The article, “Perspectives and Imperatives on Defining Curriculum” by John P. Portelli provides a detailed explanation of different definitions of curriculum, why it matters, and how some definitions are misleading. The author has researched how different philosophers and theorists view and define curriculum, terming some definitions as problematic and mythical. The writer argues that the definition of curriculum in education cannot be captured in a single definition, since it involves a lot of elements and it is in itself complex. Many philosophers and theorists have over the years challenged the traditional definition that was in use since the 1930s. Although there has been a disagreement between theories and philosophies on how the curriculum should be defined, it is evident that the complexity of the word brings about the disagreements and the weight it carries in the education system.
This article aims at answering different questions on curriculum definition, by looking at how the term has been defined over the years, the usefulness of the definitions, and whether the definitions are needed. There are many uses and definitive natures of the word, hence the need to differentiate the difference in their uses (Portelli, 1987). Curriculum can be used as a referent, or as a system of a school and can also be used as a field of study title. The author gives different reasons on why the term should be defined, and the need to understand why definitions are offered of different words and concepts.

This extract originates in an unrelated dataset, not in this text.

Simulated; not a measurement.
{"material": "PbHf₀.₅Ti₀.₅O₃/BaSnO₃ on NdScO₃(001)", "family": "junctions of perovskite oxides", "design": {"substrate": "NdScO3", "face": "001", "first": "PbHf0.5Ti0.5O3", "second": "BaSnO3"}, "junction": "PbHf₀.₅Ti₀.₅O₃/BaSnO₃ on NdScO₃(001)", "structure": "perovskite", "substrate": "NdScO₃", "face": "(001)", "method": {"program": "dft", "version": "0.2.0 for most permittivities and relaxations of superlattices", "settings": "PAW at 520 eV. Each layer is relaxed in r²SCAN as a strained bulk crystal. Its band edges are those of a dielectric-dependent hybrid, which is PBE0 with its share of exact exchange set once to the inverse of the layer's electronic permittivity in r²SCAN. r²SCAN adds the shifts from a finer k-mesh and from spin–orbit coupling. The potentials at the atoms of an r²SCAN superlattice line up the two layers, whose middles are held while the interfaces relax, and the barriers are the mean of its two interfaces'."}, "check_against_measurements": {"summary": "The barrier for holes was compared with five measured junctions (Schafranek et al., 2011; Treske et al., 2015; Baniecki et al., 2017; Kim et al., 2019; Hoffmann et al., 2026), which are too few for a verdict. Two of the five are photoemission values that their authors think 0.3 and 0.4 eV too small, and two more junctions were left out since laboratories disagree. Its mean error was 0.58 eV in a value, more than the measured values' mean size of 0.34 eV, and 0.43 eV in a change between two junctions, which beats predicting no change (0.73 eV) only through one of the five. Two barriers calculated as 1.1 eV were measured as 0.16 and 0.30 eV, and one calculated as −0.54 eV as 0.15 eV. HSE06, which hadn't been chosen beforehand, did better on the same five, with 0.37 eV in a value and 0.16 eV in a change. The barrier for electrons did worse than predicting no change, with a mean error of 1.2 eV on six junctions, whose values were derived from valence offsets and gaps, or from tunnelling fits that their authors call underestimates (Kim et al., 2017 and 2019; Cho et al., 2021). Alloys and the gaps are unchecked.", "properties": {"barrier for holes": {"bar": "missed, with too few cases, an error in a change of 0.43 eV, against a bar of 0.35 and 0.73 for predicting no change, and an error in a value of 0.58 eV, against a bar of 0.17", "least_change_taken_as_resolved": "0.75 eV"}}, "failed": {"barrier for electrons": "an error in a change of 0.83 eV, against a bar of 0.13 and 0.27 for predicting no change"}}, "warnings": "An alloy is one small ordered cell, the interfaces are undoped, and the atoms don't vibrate. Whether a layer could be grown, or would relax its strain, separate or take another structure, is untested. Each bulk layer keeps a centre of inversion, so a ferroelectric is calculated unpolarised. The superlattice's free planes can polarise. In five junctions with a titanate, barring their moves in the plane changed the r²SCAN line-up by up to 0.05 eV. Relaxed in the DFT code's r²SCAN, eleven alloys' lattice constants lay from 0.1% below to 0.8% above the interpolated ones, so an alloy's strains can be out by that much. Two B cations in equal amounts are in rock-salt order, whose gap may be far from a random alloy's. The layers share an AO plane at one interface and a BO₂ plane at the other, and the barriers are the mean of the two. Those planes leave no charge even where the cations' valences differ, so any electron gas is left out.", "definitions": "The barrier for electrons is the second layer's conduction edge less the first's, and that for holes is the first's valence edge less the second's. Of the four methods, the last is the result, and the only one that the check against measurements speaks of. The substrate only sets the lattice in the plane. Strain is positive under tension, against a lattice that in an alloy is interpolated linearly between calculated ones.", "barriers_from_the_first_layer_into_the_second_eV": {"r²SCAN": {"electrons": -1.113, "holes": 0.698}, "HSE06": {"electrons": -1.453, "holes": 1.12}, "dielectric-dependent hybrid": {"electrons": -1.178, "holes": 1.485}, "that hybrid with spin–orbit coupling": {"electrons": -1.128, "holes": 1.476}}, "calculated_alignment": "staggered (type II)", "layers": [{"material": "PbHf₀.₅Ti₀.₅O₃", "is_an_ordered_model_of_an_alloy": true, "strains_along_the_cell_vectors_in_the_plane_percent": [-0.11, -0.11], "principal_strains_in_the_plane_percent": [-0.11, -0.11], "strain_along_the_growth_percent": 0.31, "mean_bonds_A": {"Hf–O": 2.082, "Ti–O": 1.974}, "mean_B_O_B_angles_degrees": {"in the plane": 164.9, "across the plane": 167.5}, "electronic_permittivity_r2scan": 6.6, "share_of_exact_exchange": 0.152, "orbitals_of_the_edges_r2scan": {"valence": {"O 2p": 0.758, "Pb 6s": 0.237}, "conduction": {"O 2p": 0.012, "Hf 5d": 0.172, "Ti 3d": 0.787, "Pb 6p": 0.028}}, "gap_eV": {"r²SCAN": 2.508, "HSE06": 3.382, "dielectric-dependent hybrid": 3.318, "that hybrid with spin–orbit coupling": 3.284}, "structure_before_relaxing_A": {"symbols": ["O", "O", "O", "O", "O", "O", "O", "O", "O", "O", "O", "O", "Hf", "Ti", "Ti", "Hf", "Pb", "Pb", "Pb", "Pb"], "cell": [[5.683, 0.0, 0.0], [0.0, 5.683, 0.0], [0.0, 0.0, 8.051096]], "positions": [[1.278675, 1.562825, -0.201264], [4.120175, 1.278675, 0.201264], [1.562825, 4.404325, -0.201264], [4.404325, 4.120175, 0.201264], [0.284169, 0.0, 2.012774], [2.557331, 2.8415, 2.012774], [1.562825, 1.278675, 4.226812], [4.404325, 1.562825, 3.824284], [1.278675, 4.120175, 4.226812], [4.120175, 4.404325, 3.824284], [-0.284169, 0.0, 6.038322], [3.125669, 2.8415, 6.038322], [0.0, 0.0, 0.0], [2.8415, 2.8415, 0.0], [0.0, 0.0, 4.025548], [2.8415, 2.8415, 4.025548], [2.8415, 0.0, 2.012774], [0.0, 2.8415, 2.012774], [2.8415, 0.0, 6.038322], [0.0, 2.8415, 6.038322]]}, "structure_after_relaxing_A": {"symbols": ["O", "O", "O", "O", "O", "O", "O", "O", "O", "O", "O", "O", "Hf", "Ti", "Ti", "Hf", "Pb", "Pb", "Pb", "Pb"], "cell": [[5.683, 0.0, 0.0], [0.0, 5.683, 0.0], [-0.00344, -0.050218, 8.070968]], "positions": [[1.286389, 1.579457, 8.044913], [4.065422, 1.302356, 0.189098], [1.614138, 4.330425, 7.881869], [4.393171, 4.053324, 0.026054], [0.165398, -0.158526, 2.070934], [2.674383, 2.974917, 1.964549], [1.549951, 1.186715, 4.061538], [4.457358, 1.514034, 3.846386], [1.222202, 4.118747, 4.224582], [4.129609, 4.446067, 4.009429], [5.514163, 0.108307, 6.000033], [3.005178, 2.657865, 6.106418], [0.0, -0.0, -0.0], [2.8415, 2.8415, -0.0], [-0.00172, -0.025109, 4.035484], [2.83978, 2.816391, 4.035484], [2.818397, -0.04593, 2.04203], [0.021383, 2.862321, 1.993454], [2.861163, -0.004288, 6.028938], [-0.024823, 2.770461, 6.077514]]}}, {"material": "BaSnO₃", "is_an_ordered_model_of_an_alloy": false, "strains_along_the_cell_vectors_in_the_plane_percent": [-2.72, -2.72], "principal_strains_in_the_plane_percent": [-2.72, -2.72], "strain_along_the_growth_percent": 2.09, "mean_bonds_A": {"Sn–O": 2.046}, "mean_B_O_B_angles_degrees": {"in the plane": 171.5, "across the plane": 179.9}, "electronic_permittivity_r2scan": 4.25, "share_of_exact_exchange": 0.235, "orbitals_of_the_edges_r2scan": {"valence": {"O 2p": 0.995}, "conduction": {"O 2s": 0.259, "O 2p": 0.055, "Sn 5s": 0.634, "Ba 5s": 0.008, "Ba 6s": 0.045}}, "gap_eV": {"r²SCAN": 2.093, "HSE06": 3.049, "dielectric-dependent hybrid": 3.625, "that hybrid with spin–orbit coupling": 3.632}, "structure_before_relaxing_A": {"symbols": ["O", "O", "O", "O", "O", "O", "O", "O", "O", "O", "O", "O", "Sn", "Sn", "Sn", "Sn", "Ba", "Ba", "Ba", "Ba"], "cell": [[5.683, 0.0, 0.0], [0.0, 5.683, 0.0], [0.0, 0.0, 8.399927]], "positions": [[1.278675, 1.562825, -0.209994], [4.120175, 1.278675, 0.209994], [1.562825, 4.404325, -0.209994], [4.404325, 4.120175, 0.209994], [0.284156, 0.0, 2.099982], [2.557344, 2.8415, 2.099982], [1.562825, 1.278675, 4.409958], [4.404325, 1.562825, 3.98997], [1.278675, 4.120175, 4.409958], [4.120175, 4.404325, 3.98997], [-0.284156, 0.0, 6.299945], [3.125656, 2.8415, 6.299945], [0.0, 0.0, 0.0], [2.8415, 2.8415, 0.0], [0.0, 0.0, 4.199964], [2.8415, 2.8415, 4.199964], [2.8415, 0.0, 2.099982], [0.0, 2.8415, 2.099982], [2.8415, 0.0, 6.299945], [0.0, 2.8415, 6.299945]]}, "structure_after_relaxing_A": {"symbols": ["O", "O", "O", "O", "O", "O", "O", "O", "O", "O", "O", "O", "Sn", "Sn", "Sn", "Sn", "Ba", "Ba", "Ba", "Ba"], "cell": [[5.683, 0.0, 0.0], [0.0, 5.683, 0.0], [0.0, -0.00079, 8.434666]], "positions": [[1.314702, 1.526013, 8.433425], [4.156202, 1.314697, 0.001241], [1.526798, 4.367513, 8.433425], [4.368298, 4.156197, 0.001241], [0.001908, -0.000198, 2.108667], [2.839592, 2.841302, 2.108667], [1.526798, 1.314302, 4.218574], [4.368298, 1.526408, 4.216092], [1.314702, 4.155802, 4.218574], [4.156202, 4.367908, 4.216092], [5.681092, -0.000593, 6.326], [2.843408, 2.840907, 6.326], [-0.0, 0.0, -0.0], [2.8415, 2.8415, -0.0], [-0.0, -0.000395, 4.217333], [2.8415, 2.841105, 4.217333], [2.841884, -0.000198, 2.108667], [-0.000384, 2.841302, 2.108667], [2.841116, -0.000593, 6.326], [0.000384, 2.840907, 6.326]]}}], "superlattice": {"thicknesses_A": {"BaSnO₃": 23.2, "PbHf₀.₅Ti₀.₅O₃": 26.2}, "atoms_held": [1, 3, 6, 8, 11, 14, 17, 20, 23, 26, 29, 31, 34, 36, 39, 42, 45, 48, 51, 53, 56, 59, 63, 66, 70, 73, 76, 79, 82, 85, 89, 92, 95, 98, 102, 105, 108, 111, 115, 118], "structure_before_relaxing_A": {"symbols": ["O", "O", "O", "O", "O", "O", "O", "O", "O", "O", "O", "O", "O", "O", "O", "O", "O", "O", "O", "O", "O", "O", "O", "O", "O", "O", "O", "O", "O", "O", "O", "O", "O", "Sn", "Sn", "Sn", "Sn", "Sn", "Sn", "Sn", "Sn", "Sn", "Sn", "Sn", "Ba", "Ba", "Ba", "Ba", "Ba", "Ba", "Ba", "Ba", "Ba", "Ba", "Ba", "O", "O", "O", "O", "O", "O", "O", "O", "O", "O", "O", "O", "O", "O", "O", "O", "O", "O", "O", "O", "O", "O", "O", "O", "O", "O", "O", "O", "O", "O", "O", "O", "O", "O", "O", "O", "O", "O", "O", "Hf", "Hf", "Hf", "Ti", "Ti", "Ti", "Ti", "Ti", "Ti", "Ti", "Hf", "Hf", "Hf", "Pb", "Pb", "Pb", "Pb", "Pb", "Pb", "Pb", "Pb", "Pb", "Pb", "Pb", "Pb", "Pb"], "cell": [[5.683, 0.0, 0.0], [0.0, 5.683, 0.0], [-0.01118, -0.165381, 49.425978]], "positions": [[1.303522, 1.361422, 49.424736], [1.314702, 1.526013, 8.433425], [1.314702, 1.525223, 16.868091], [4.156202, 1.313907, 8.435907], [4.156202, 1.313117, 16.870573], [1.515618, 4.202922, 49.424736], [1.526798, 4.367513, 8.433425], [1.526798, 4.366723, 16.868091], [4.368298, 4.155407, 8.435907], [4.368298, 4.154617, 16.870573], [0.001908, -0.000198,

Another reason why the term should be clarified is the need to differentiate curriculum from instructions, and how it relates with objectives, plans, and methods used in certain schooling programs. By clarifying this then it is easier to understand whether the curriculum notion is important to schooling and whether teaching would make sense without a curriculum belief. Most theorists argue that it is essential to have a universal definition of curriculum, without which communication will be hampered. Just as curriculum lacks one particular definition education also lacks a universal definition and each person tends to use one definition, they deem appropriate. The author offers different ways in which curriculum can be defined. One of the ways is seeing curriculum as a concept which was the traditional definition (Portelli, 1987). This form argues that curriculum is whatever the student is supposed to be taught.
Another way curriculum is defined is in terms of experience, which incorporates a student’s experience from school to life experience in general. This definition came up due to the narrowness of the traditional definition and it is the most used definition. Finally, the curriculum has been defined as a plan, which has been in use for a long now, later James Macdonald proposed another definition of the word, as “those planning endeavors which take place prior to instruction” (Portelli, 1987). Although the definition has been popular over the years, the author argues that Macdonald’s definition is not satisfying since it fails to reason for “instinctive and intentions” arising in class.

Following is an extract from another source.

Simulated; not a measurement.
{"formula": "HfZr2Co2Pd2As4", "space_group": "Pm", "property": "Bader charges", "method": {"name": "r²SCAN, with Bader's analysis of the density", "program": "our DFT code", "known_error": "In our tests on over 100 crystals, our DFT code's and VASP's mean charges of an element differed by 0.01 e in the median, and by about 0.3 e at most, in perchlorates, where our DFT code's match a calculation with all the electrons."}, "notes": ["Sites are numbered by element in the order of the structure's list, and are given only where an element's atoms differ by 0.05 e or more.", "A Bader charge is not an oxidation state: in a salt it's usually smaller, and in an alloy it also counts how the atoms share the space.", "Our own script averages the atoms' charges, and gives any maximum of the density on a bond between two like atoms of a non-metal or metalloid to those atoms.", "Electrons between the atoms, as in an electride, count as an atom's unless the density has a maximum there.", "The values leave out spin–orbit coupling.", "The remaining notes are on the crystal's structure and ground state.", "r²SCAN puts the magnetic metals Cr, Fe and Co too low in energy beside many of their compounds, so one that has been made can seem unstable, most of all where that element is among its competing phases.", "r²SCAN can give a metal moments that are too large, or that the real one lacks, and can choose the wrong order."], "caution": "The crystal's structure or ground state is in some doubt; see the notes after the results.", "values": {"mean_charges_e": {"Hf": 1.74, "Zr": 1.63, "Co": -0.19, "Pd": -0.5, "As": -0.9}, "charges_of_unlike_sites_e": {"Pd1": -0.57, "Pd2": -0.43, "As1": -0.89, "As2": -1.12, "As3": -0.81, "As4": -0.78}, "mean_basin_volumes_Å3": {"Hf": 13.6, "Zr": 14.0, "Co": 12.7, "Pd": 18.6, "As": 20.6}}, "structure": {"cell": {"a": 6.555, "b": 3.889, "c": 7.33, "beta": 92.2}, "sites": [["Hf", "1a", 0, 0, 0], ["Zr", "1b", 0.054, 0.5, 0.6159], ["Zr", "1b", 0.5434, 0.5, 0.4716], ["Co", "1a", 0.8947, 0, 0.358], ["Co", "1b", 0.1499, 0.5, 0.2495], ["Pd", "1a", 0.3668, 0, 0.7413], ["Pd", "1b", 0.6724, 0.5, 0.8686], ["As", "1a", 0.2578, 0, 0.3925], ["As", "1a", 0.7703, 0, 0.6622], ["As", "1b", 0.2843, 0.5, 0.954], ["As", "1b", 0.7905, 0.5, 0.1934]], "relaxed_in": "r²SCAN", "starting_structure": "a calculated one from the Open Quantum Materials Database"}, "ground_state": {"method": "r²SCAN", "program": "our DFT code", "energy_above_hull_meV_per_atom": 36, "magnetic_order": "antiferromagnetic", "kind_of_order_is_decided_in_this_method": false}, "notes_on_the_results": {"notes": ["The remaining notes are on the crystal's structure and ground state.", "The magnetic order is undecided, since the lowest states are too close to rank with confidence."]}, "run_times": {"this_property": ["Our DFT code, r²SCAN single point with Bader charges (22 atoms, 240 k-points, spin-polarised): 6.2 min on 16 vCPUs (AMD EPYC)."]}}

The article has clearly stated that the word curriculum lacks a good definition and the available definitions become so conflicting hence the lack of an understandable definition. The author has researched well on the topic and has put a compilation of some definitions that might be termed as better than the rest. The argument on whether the term should be defined is conflicting, but I believe that there should be a universal definition for the word to settle all the conflict between different philosophers and theorists.
The conflict between theorists and philosophers is brought about by the complexity of the term and the weight the term carries in the education sector. The article gives a good argument on why it is important to stop giving further definitions and instead create better definitions from the existing ones. Curriculum has been defined as a concept, as an experience, and as a plan, if all these are put together to come up with a single definition, then there could be a single definition that clearly explains what a curriculum is.
Portelli, J. P. (1987). Perspectives and imperatives on defining curriculum. Journal of curriculum supervision, 2(4), 354–367.